Regularization for Simplicity: L₂ Regularization

Consider the following generalization curve, which shows the loss for both the training set and validation set against the number of training iterations.

The loss function for the training set gradually declines. By contrast, the loss function for the validation set declines, but then starts to rise.

Figure 1. Loss on training set and validation set.

Figure 1 shows a model in which training loss gradually decreases, but validation loss eventually goes up. In other words, this generalization curve shows that the model is overfitting to the data in the training set. Channeling our inner Ockham, perhaps we could prevent overfitting by penalizing complex models, a principle called regularization.

In other words, instead of simply aiming to minimize loss (empirical risk minimization):

$$\text{minimize(Loss(Data|Model))}$$

we'll now minimize loss+complexity, which is called structural risk minimization:

$$\text{minimize(Loss(Data|Model) + complexity(Model))}$$

Our training optimization algorithm is now a function of two terms: the loss term, which measures how well the model fits the data, and the regularization term, which measures model complexity.

Machine Learning Crash Course focuses on two common (and somewhat related) ways to think of model complexity:

  • Model complexity as a function of the weights of all the features in the model.
  • Model complexity as a function of the total number of features with nonzero weights. (A later module covers this approach.)

If model complexity is a function of weights, a feature weight with a high absolute value is more complex than a feature weight with a low absolute value.

We can quantify complexity using the L2 regularization formula, which defines the regularization term as the sum of the squares of all the feature weights:

$$L_2\text{ regularization term} = ||\boldsymbol w||_2^2 = {w_1^2 + w_2^2 + ... + w_n^2}$$

In this formula, weights close to zero have little effect on model complexity, while outlier weights can have a huge impact.
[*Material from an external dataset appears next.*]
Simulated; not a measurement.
{"formula": "NbNiSe5", "space_group": "Cmcm", "property": "optical response and colour of a metal", "method": {"name": "r²SCAN+rVV10", "program": "dft", "known_error": "In our tests on 21 metals, its reflectance near 633 nm missed the measured one by 4 percentage points in the median, but by 19 to 28 in copper, TiN and AuAl₂, and in an earlier test by 38 in VN."}, "notes": ["The spectrum is that of independent particles, without local fields or spin–orbit coupling. The free electrons' damping isn't calculated, but taken as 0.1 eV. The transitions between bands are smeared by 0.1 eV, and their lifetimes, which would smooth peaks and dips, are left out.", "A reflectance is a flat surface's at normal incidence, and the colour is that of its mirror reflection in daylight. They and ε are means over polarisations. The film is free-standing and has that mean ε, and the sunlight is AM1.5G. The sphere is far smaller than the wavelength, and a value for a range is a mean over photon energy. The dip is the lowest clear local minimum from 390 to 750 nm, and its place is only rough.", "Local fields would change ε most for light polarised perpendicular to its layers.", "The lowest plasmon is taken as the first energy at which ε₁ rises through zero with an ε₂ under 2, or under 5 if that zero is sharp. The strongest peak of energy loss can lie far higher. Over 8 eV ε₁ often grazes zero, so the plasmon can be many eV wide, and another zero could have counted. Its energy hasn't been tested against measurement."], "structure": {"cell": {"a": 3.441, "b": 12.601, "c": 13.771}, "sites": [["Ni", "4a", 0, 0, 0], ["Nb", "4c", 0, 0.4955, 0.25], ["Se", "4c", 0, 0.8392, 0.25], ["Se", "8f", 0, 0.104, 0.1435], ["Se", "8f", 0, 0.3967, 0.0742]], "relaxed_in": "r²SCAN+rVV10", "starting_structure": "a guess, made by putting other elements into another crystal's structure, and relaxing or resizing it with learned potentials"}, "values": {"unscreened_plasma_energy_of_free_electrons_eV": 3.04, "least_unscreened_plasma_energy_over_polarisations_eV": 0.77, "polarisation_of_plasmon_and_onset": "along a", "lowest_plasmon_eV": 20.62, "interband_onset_eV": null, "reflectance_percent": {"450 nm": 36, "550 nm": 47, "633 nm": 49, "650 nm": 49}, "permittivity_at_633_nm": {"ε1": 1.4, "ε2": 16}, "dip_in_reflectance": {"wavelength_nm": 430, "reflectance_percent": 36}, "interband_ε2": {"0.5 eV": 29, "0.75 eV": 26, "1 eV": 23, "1.25 eV": 17, "1.5 eV": 15, "2 eV": 15, "3 eV": 9.2, "5 eV": 7.9}, "colour_CIELAB": {"L*": 74, "a*": -1, "b*": 12, "C*": 12}, "sunlight_absorbed_by_an_opaque_piece_percent": 52, "daylight_through_a_10_nm_film_percent": 38, "width_of_hyperbolic_range_eV": 0.61, "absorption_of_a_small_sphere_in_water_um2_per_um3": {"400 to 700 nm": 17, "700 to 1350 nm": 5.4}, "mean_interband_ε2_from_800_to_2500_nm": 22}, "ground_state": {"method": "r²SCAN+rVV10", "program": "dft", "energy_above_hull_meV_per_atom": 12, "magnetic_order": "none"}, "notes_on_the_results": {"notes": ["The free electrons' plasma energy is 3.04 eV (4.4 along a, 0.8 along b and 2.7 along c). The plasmon is given for light polarised along a, where the crystal conducts best. That polarisation's ε₁ first rises through zero at 1.08 eV, but with an ε₂ of 12 that is too damped to count as a plasmon. The lowest zero that is sharp, or has little loss, is the plasmon at 20.62 eV.", "Up to 8 eV, the mean ε₂ of the transitions between bands has a local peak of 11 at 4.0 eV. For light polarised along a, the ε₂ of the transitions between bands is already over 1 at 0.3 eV, the lowest energy that is looked at, so no onset is given. A clear window, in which it stays under 1 just above the plasmon, is looked for only where the plasmon lies under 5 eV.", "At 633 nm, by axis, ε is −4.3 + 23i along a, 10 + 8.6i along b and −1.5 + 16i along c. Depending on the polarisation, it reflects 59% along a, 35% along b and 52% along c, a contrast of 24 points.", "The absorption of a small sphere of it in water has no strong, clear peak between 0.5 and 5 eV, but rises to 59 μm² per μm³ by 5 eV. The sphere's plasmon needs ε₁ near −3.5 and a small ε₂.", "From 0.3 eV, the lowest energy that is looked at, to 0.91 eV the crystal is hyperbolic: ε₁ is negative for one polarisation and positive for another, and in both larger in size than ε₂. The loss matters least at 0.44 eV, where ε is −88 + 54i along a, 12 + 7.2i along b and 3.9 + 64i along c. Its upper end is set by the negative ε₁, and just beyond it ε is −14 + 14i along a."]}, "run_times": {"this_property": ["r²SCAN+rVV10 single point with independent-particle optics (14 atoms, 240 k-points, 120-point k-mesh for the optics, 217 bands, k·p interpolation between the k-points): 58 s on 16 vCPUs (AMD EPYC)."]}}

For example, a linear model with the following weights:

$$\{w_1 = 0.2, w_2 = 0.5, w_3 = 5, w_4 = 1, w_5 = 0.25, w_6 = 0.75\}$$

Has an L2 regularization term of 26.915:

$$w_1^2 + w_2^2 + \boldsymbol{w_3^2} + w_4^2 + w_5^2 + w_6^2$$ $$= 0.2^2 + 0.5^2 + \boldsymbol{5^2} + 1^2 + 0.25^2 + 0.75^2$$ $$= 0.04 + 0.25 + \boldsymbol{25} + 1 + 0.0625 + 0.5625$$ $$= 26.915$$

But \(w_3\) (bolded above), with a squared value of 25, contributes nearly all the complexity. The sum of the squares of all five other weights adds just 1.915 to the L2 regularization term.